Stock market selloff lifts Treasurys
Government bonds rise as investors seek security in reaction to Goldman's downgrades and the Fed's inflation turnaround.
NEW YORK (CNNMoney.com) -- Treasury prices rose and yields nose dived Thursday as the equity market sold off furiously, sending investors flocking to the perceived safety of the bond market.
The benchmark 10-year note rose 17/32 to 98 22/32, and its yield fell to 4.03% from 4.11% late Wednesday. The 30-year bond rose 22/32 to 96 11/32, and its yield dropped to 4.60% from 4.65% late Wednesday.
The 2-year note moved 10/32 higher to 100 13/32, and the yield declined to 2.66% from 2.82% late Wednesday. Bond prices and yields move in opposite directions.

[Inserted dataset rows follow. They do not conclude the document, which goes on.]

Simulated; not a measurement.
{"formula": "Mg3VBr8", "space_group": "R-3m", "property": "electric field gradients and quadrupole couplings", "method": {"name": "r²SCAN+U+rVV10 (U = 1 eV on V)", "program": "dft", "known_error": "In our tests on 74 crystals, none a known magnet or with a U, 83 quadrupole couplings lay typically 10% from the measured ones, but small ones can be far off, and in four salts with nearly degenerate d orbitals Fe's Mössbauer splittings were mostly 1.6 to 3 times too large."}, "notes": ["The gradients are for atoms at rest. Vzz is the tensor's principal value of largest size. A coupling is the size of eQVzz/h, for the isotope's tabulated quadrupole moment Q (Stone, IAEA, INDC(NDS)-0833, 2021). A site's number counts its element's sites in the structure's order.", "The gradients are those of the magnetic state, whose order, uneven filling of the orbitals or slight distortion can give a site a gradient or an asymmetry that the structure's symmetry forbids. Where it makes a site's atoms differ, the largest is given. An NQR line leaves out the hyperfine field of that order, which would split it.", "The remaining notes are on the crystal's structure and ground state.", "In our tests on five chlorides and bromides, the gap in r²SCAN with a U was up to 1.5 eV too narrow.", "r²SCAN+U+rVV10 can choose the wrong magnetic order, or give one to a crystal that really has none."], "caution": "Some of these results are doubtful; see the notes after them.", "structure": {"cell": {"a": 7.638, "c": 18.792}, "sites": [["Mg", "9d", 0.5, 0, 0.5], ["V", "3b", 0, 0, 0.5], ["Br", "6c", 0, 0, 0.2465], ["Br", "18h", 0.1658, 0.8342, 0.5796]], "relaxed_in": "r²SCAN+U+rVV10 (U = 1 eV on V)", "starting_structure": "a calculated one from the Alexandria database"}, "values": {"sites": {"Mg": {"Vzz_1e21_V_per_m2": 0.117, "asymmetry": 0.02, "isotope": "25Mg", "quadrupole_coupling_size_MHz": 0.561, "highest_NQR_line_MHz": 0.168}, "V": {"Vzz_1e21_V_per_m2": 0.054, "asymmetry": 0.07, "isotope": "51V", "quadrupole_coupling_size_MHz": 0.068, "highest_NQR_line_MHz": 0.015}, "Br1": {"Vzz_1e21_V_per_m2": -3.06, "asymmetry": 0.0, "Vzz_axis": "along c", "isotope": "79Br", "quadrupole_coupling_size_MHz": 22.8, "highest_NQR_line_MHz": 11.4}, "Br2": {"Vzz_1e21_V_per_m2": -3.91, "asymmetry": 0.95, "Vzz_axis": "at 71° to its shortest bond (to V)", "isotope": "79Br", "quadrupole_coupling_size_MHz": 29.2, "highest_NQR_line_MHz": 16.6}}}, "ground_state": {"method": "r²SCAN+U+rVV10", "program": "dft", "energy_above_hull_meV_per_atom": 0, "magnetic_order": "antiferromagnetic"}, "notes_on_the_results": {"notes": ["By Löwdin's projections, Br1's p orbital along the axis of Vzz holds 1.91 electrons, and the two across it 1.89 each on average; Br2's p orbital along the axis of Vzz holds 1.90 electrons, and the two across it 1.86 each on average. These counts move charge from anions to cations, so they compare only between sites with like neighbours, and to about 0.03 electron. In our tests an imbalance of under 0.2 electron followed the gradient poorly.", "Where the asymmetry is near 1, Vzz's sign and axis say little.", "The remaining notes are on the crystal's structure and ground state.", "The spins lie 7.6 Å or more apart and hardly couple, so they would be paramagnetic at all but the lowest temperatures."]}, "run_times": {"this_property": ["r²SCAN+U+rVV10 single point with electric field gradients (24 atoms, 64 k-points, spin-polarised): 38 s on 16 vCPUs (Intel Xeon).", "r²SCAN+U+rVV10 single point (24 atoms, 64 k-points, spin-polarised): 41 s on 16 vCPUs (Intel Xeon).", "Together these used 21 vCPU-minutes."]}}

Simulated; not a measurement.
{"formula": "Ti3Ni2Pt", "space_group": "P2/m", "property": "Bader charges", "method": {"name": "r²SCAN, with Bader's analysis of the density", "program": "our DFT code", "known_error": "In our tests on over 100 crystals, our DFT code's and VASP's mean charges of an element differed by 0.01 e in the median, and by about 0.3 e at most, in perchlorates, where our DFT code's match a calculation with all the electrons."}, "notes": ["Sites are numbered by element in the order of the structure's list, and are given only where an element's atoms differ by 0.05 e or more.", "A Bader charge is not an oxidation state: in a salt it's usually smaller, and in an alloy it also counts how the atoms share the space.", "Our own script averages the atoms' charges, and gives any maximum of the density on a bond between two like atoms of a non-metal or metalloid to those atoms.", "Electrons between the atoms, as in an electride, count as an atom's unless the density has a maximum there.", "The values leave out spin–orbit coupling.", "The remaining notes are on the crystal's structure and ground state.", "r²SCAN can give a metal moments that are too large, or that the real one lacks, and can choose the wrong order."], "caution": "The crystal's structure or ground state is in some doubt; see the notes after the results.", "values": {"mean_charges_e": {"Ti": 1.32, "Ni": -1.15, "Pt": -1.66}, "charges_of_unlike_sites_e": {"Ti1": 1.37, "Ti2": 1.3}, "mean_basin_volumes_Å3": {"Ti": 10.1, "Ni": 16.2, "Pt": 21.5}}, "structure": {"cell": {"a": 4.652, "b": 2.78, "c": 6.782, "beta": 105.76}, "sites": [["Ti", "1a", 0, 0, 0], ["Ti", "2m", 0.2738, 0, 0.6446], ["Ni", "2n", 0.2548, 0.5, 0.3275], ["Pt", "1e", 0.5, 0.5, 0]], "relaxed_in": "r²SCAN", "starting_structure": "a calculated one from the Alexandria database"}, "ground_state": {"method": "r²SCAN", "program": "our DFT code", "energy_above_hull_meV_per_atom": 60, "magnetic_order": "ferromagnetic", "kind_of_order_is_decided_in_this_method": false}, "notes_on_the_results": {"notes": ["The remaining notes are on the crystal's structure and ground state.", "The crystal's relaxation began in space group Cmmm with 6 atoms in the primitive cell, and didn't keep that symmetry.", "The magnetic order is undecided, since the lowest states are too close to rank with confidence."]}, "run_times": {"this_property": ["Our DFT code, r²SCAN single point with Bader charges (12 atoms, 528 k-points, spin-polarised): 1.9 min on 16 vCPUs (Intel Xeon)."]}}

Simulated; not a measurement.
{"formula": "CdSb", "space_group": "Pbca", "property": "the elastic constants, and the bulk, shear and Young's moduli, in a hybrid", "method": {"name": "small strains in a hybrid, starting from the crystal as relaxed in PBE0", "program": "dft", "run_in": "PBE0", "as_run": ["The DFT code strained the relaxed crystal in PBE0. Its stresses are corrected for a coarse k-mesh by runs of r²SCAN."], "in_general": "The crystal is strained slightly along each independent direction, in the hybrid that relaxed it and its own magnetic order. Each cell's atoms are relaxed on a coarse k-mesh, and r²SCAN's change of stress on a fine one corrects for that, except in a magnetic or correlated insulator, or where a strain nearly closes r²SCAN's gap. The moduli are Hill's means at 0 K. The DFT code relaxes the crystal and each strained cell's atoms, and gives the stresses. Our own scripts combine them and fit the constants."}, "notes": ["The DFT code strained the relaxed crystal in PBE0. Its stresses are corrected for a coarse k-mesh by runs of r²SCAN."], "structure": {"cell": {"a": 6.512, "b": 8.325, "c": 8.647}, "sites": [["Cd", "8c", 0.047, 0.1215, 0.1335], ["Sb", "8c", 0.1383, 0.5729, 0.8968]], "relaxed_in": "PBE0", "starting_structure": "a measured one from the Crystallography Open Database"}, "values": {"bulk_modulus_in_GPa": 46, "shear_modulus_in_GPa": 23, "Young's_modulus_in_GPa": 59}, "notes_on_the_results": {"notes": ["Elastic constants in GPa (atoms relaxed under strains of about 1%, x along a and y in the plane of a and b): C₁₁ = 71.5, C₁₂ = 33.7, C₁₃ = 27.1, C₂₂ = 85.9, C₂₃ = 31.7, C₃₃ = 75.2, C₄₄ = 17.0, C₅₅ = 28.8, C₆₆ = 25.1.", "A polycrystal, by Hill's mean: bulk modulus 46.2 GPa, shear modulus 23.1 GPa, Young's modulus 59.5 GPa, Poisson's ratio 0.29.", "Held at the hybrid's lattice and not its own, and with its atoms relaxed, r²SCAN gives a bulk modulus of 47.1 GPa and a shear modulus of 21.8 GPa."]}, "run_times": {"this_calculation": ["r²SCAN relaxation in a fixed cell for the elastic constants, 7 runs (16 atoms, 120 k-points): from 52 s (4 steps) to 99 s (5 steps) on 16 vCPUs (AMD EPYC), summing to 9.3 min.", "PBE0 relaxation in a fixed cell for the elastic constants, 6 runs (16 atoms, 8 k-points, 7 steps): 4.9 to 9.4 min each on 16 vCPUs (AMD EPYC), summing to 41 min.", "r²SCAN single point for the elastic constants, 6 runs (16 atoms, 8 k-points): 6 to 7 s each on 4 vCPUs (AMD EPYC), summing to 39 s.", "r²SCAN single point for the elastic constants, 6 runs (16 atoms, 120 k-points): 8 to 20 s each on 16 vCPUs (AMD EPYC), summing to 79 s.", "Together these used 14 vCPU-hours."]}}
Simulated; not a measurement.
{"formula": "CaCO3", "space_group": "R-3c", "property": "the elastic constants, and the bulk, shear and Young's moduli", "method": {"name": "small strains, starting from the crystal as relaxed in LAK", "program": "VASP 6.6.1", "run_in": "LAK", "as_run": ["VASP strained the relaxed crystal, in LAK."], "by_quantity": ["bulk modulus: LAK, Hill's mean"], "in_general": "The cell is strained slightly along each independent direction, its atoms are relaxed, and the elastic constants are read from the stresses, in the ground state's own method and magnetic order. The moduli are Hill's means for a dense polycrystal at 0 K. They say how a perfect crystal gives at first, and nothing of when it yields or breaks. Our DFT code, VASP or ABINIT gives the forces and stresses, and our own scripts fit the constants to them. Outside our DFT code they also relax the atoms, and they correct VASP's stress for its cutoff."}, "notes": ["VASP strained the relaxed crystal, in LAK."], "caution": "Some of these results are doubtful; see the notes after them.", "structure": {"cell": {"a": 5.01, "c": 16.973}, "sites": [["Ca", "6b", 0, 0, 0], ["C", "6a", 0, 0, 0.25], ["O", "18e", 0.2572, 0, 0.25]], "relaxed_in": "LAK", "starting_structure": "a measured one from the Crystallography Open Database"}, "values": {"bulk_modulus_in_GPa": 88, "shear_modulus_in_GPa": 35, "Young's_modulus_in_GPa": 93}, "notes_on_the_results": {"notes": ["Elastic constants in GPa (atoms relaxed under strains of about 1%, x along a and y in the plane of a and b): C₁₁ = 168, C₁₂ = 68.2, C₁₃ = 65.3, C₃₃ = 94.6, C₄₄ = 37.5, C₁₄ = 22.7.", "A polycrystal, by Hill's mean: bulk modulus 88.0 GPa, shear modulus 34.9 GPa, Young's modulus 92.6 GPa, Poisson's ratio 0.32. The crystal is so anisotropic that the mean is only a rough guide, since Reuss's and Voigt's bounds put the shear modulus between 29.5 and 40.4 GPa."]}, "run_times": {"this_calculation": ["The learned potential PET-OMat, finite-difference Hessian to precondition DFT's relaxation, 5 runs (10 atoms): 13 to 16 s each on 4 vCPUs (Intel Xeon), summing to 70 s.", "VASP, LAK relaxation in a fixed cell for the elastic constants, 5 runs (10 atoms, 196 k-points): from 37 s (1 step) to 3.4 min (3 steps) on 16 vCPUs, summing to 10 min.", "Together these used 2.9 vCPU-hours."]}}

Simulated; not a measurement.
{"formula": "SrFeP", "space_group": "P4/nmm", "property": "Bader charges", "method": {"name": "r²SCAN+rVV10, with Bader's analysis of the density", "program": "our DFT code", "known_error": "In our tests on over 100 crystals, our DFT code's and VASP's mean charges of an element differed by 0.01 e in the median, and by about 0.3 e at most, in perchlorates, where our DFT code's match a calculation with all the electrons."}, "notes": ["A Bader charge is not an oxidation state: in a salt it's usually smaller, and in an alloy it also counts how the atoms share the space.", "Our own script averages the atoms' charges, and gives any maximum of the density on a bond between two like atoms of a non-metal or metalloid to those atoms.", "Electrons between the atoms, as in an electride, count as an atom's unless the density has a maximum there.", "The remaining notes are on the crystal's structure and ground state.", "r²SCAN puts the magnetic metals Cr, Fe and Co too low in energy beside many of their compounds, so one that has been made can seem unstable, most of all where that element is among its competing phases.", "In square sheets of Fe in tetrahedra, r²SCAN gives moments that are too large, and often a gap. Real crystals with such sheets are mostly metals, with smaller moments or, as in FeSe and LiFeAs, no magnetic order.", "r²SCAN+rVV10 can give a metal moments that are too large, or that the real one lacks, and can choose the wrong order."], "caution": "The crystal's structure or ground state is in some doubt; see the notes after the results.", "values": {"mean_charges_e": {"Sr": 1.06, "Fe": 0.42, "P": -1.44}, "mean_basin_volumes_Å3": {"Sr": 28.6, "Fe": 11.8, "P": 26.5}, "electrons_outside_the_atoms_per_formula_unit": 0.03}, "structure": {"origin_choice": 2, "cell": {"a": 3.847, "c": 9.162}, "sites": [["Sr", "2c", 0.25, 0.25, 0.2996], ["Fe", "2a", 0.75, 0.25, 0], ["P", "2c", 0.25, 0.25, 0.8617]], "relaxed_in": "r²SCAN+rVV10", "starting_structure": "a calculated one from the Alexandria database"}, "ground_state": {"method": "r²SCAN+rVV10", "program": "our DFT code", "energy_above_hull_meV_per_atom": 136, "magnetic_order": "antiferromagnetic"}, "notes_on_the_results": {"notes": ["The density has maxima away from the nuclei, whose 0.03 electrons per formula unit belong to no atom.", "The remaining notes are on the crystal's structure and ground state.", "In its magnetic order, a distortion strains the crystal by up to 1.2%, which is averaged out in the structure that is given."]}, "run_times": {"this_property": ["Our DFT code, r²SCAN+rVV10 single point with Bader charges (12 atoms, 336 k-points, spin-polarised): 73 s on 16 vCPUs (AMD EPYC)."]}}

Stocks sank, with the Dow industrials hitting its lowest level since September 2006, after Goldman Sachs (GS, Fortune 500) lowered its rating on U.S. brokerages. The investment bank said it downgraded the firms because of continued deterioration in the industry and the prospect of a lengthy recovery.
"The Goldman Sachs news is the tipping point for this market," said Michael Cheah, senior portfolio manager at AIG SunAmerica. "The news would not have had as much impact if the Federal Reserve suggested they'll cut rates at the first point of difficulty."
The Fed left its key short-term interest rate unchanged Wednesday at 2%, marking the first time in the nine months that it did not cut rates. The central bank also raised alarms about inflation.
"When the Fed is moving towards fighting inflation, that's not a good thing for the stock market," said Cheah. "It's a good thing for the bond market, however, because bond investors love doom and gloom."
The 2-year note tends to be the most sensitive to inflation measures and interest rate changes. Though the Fed did not raise rates, Cheah believes the central bank's change in sentiment should continue to push short-term bonds higher.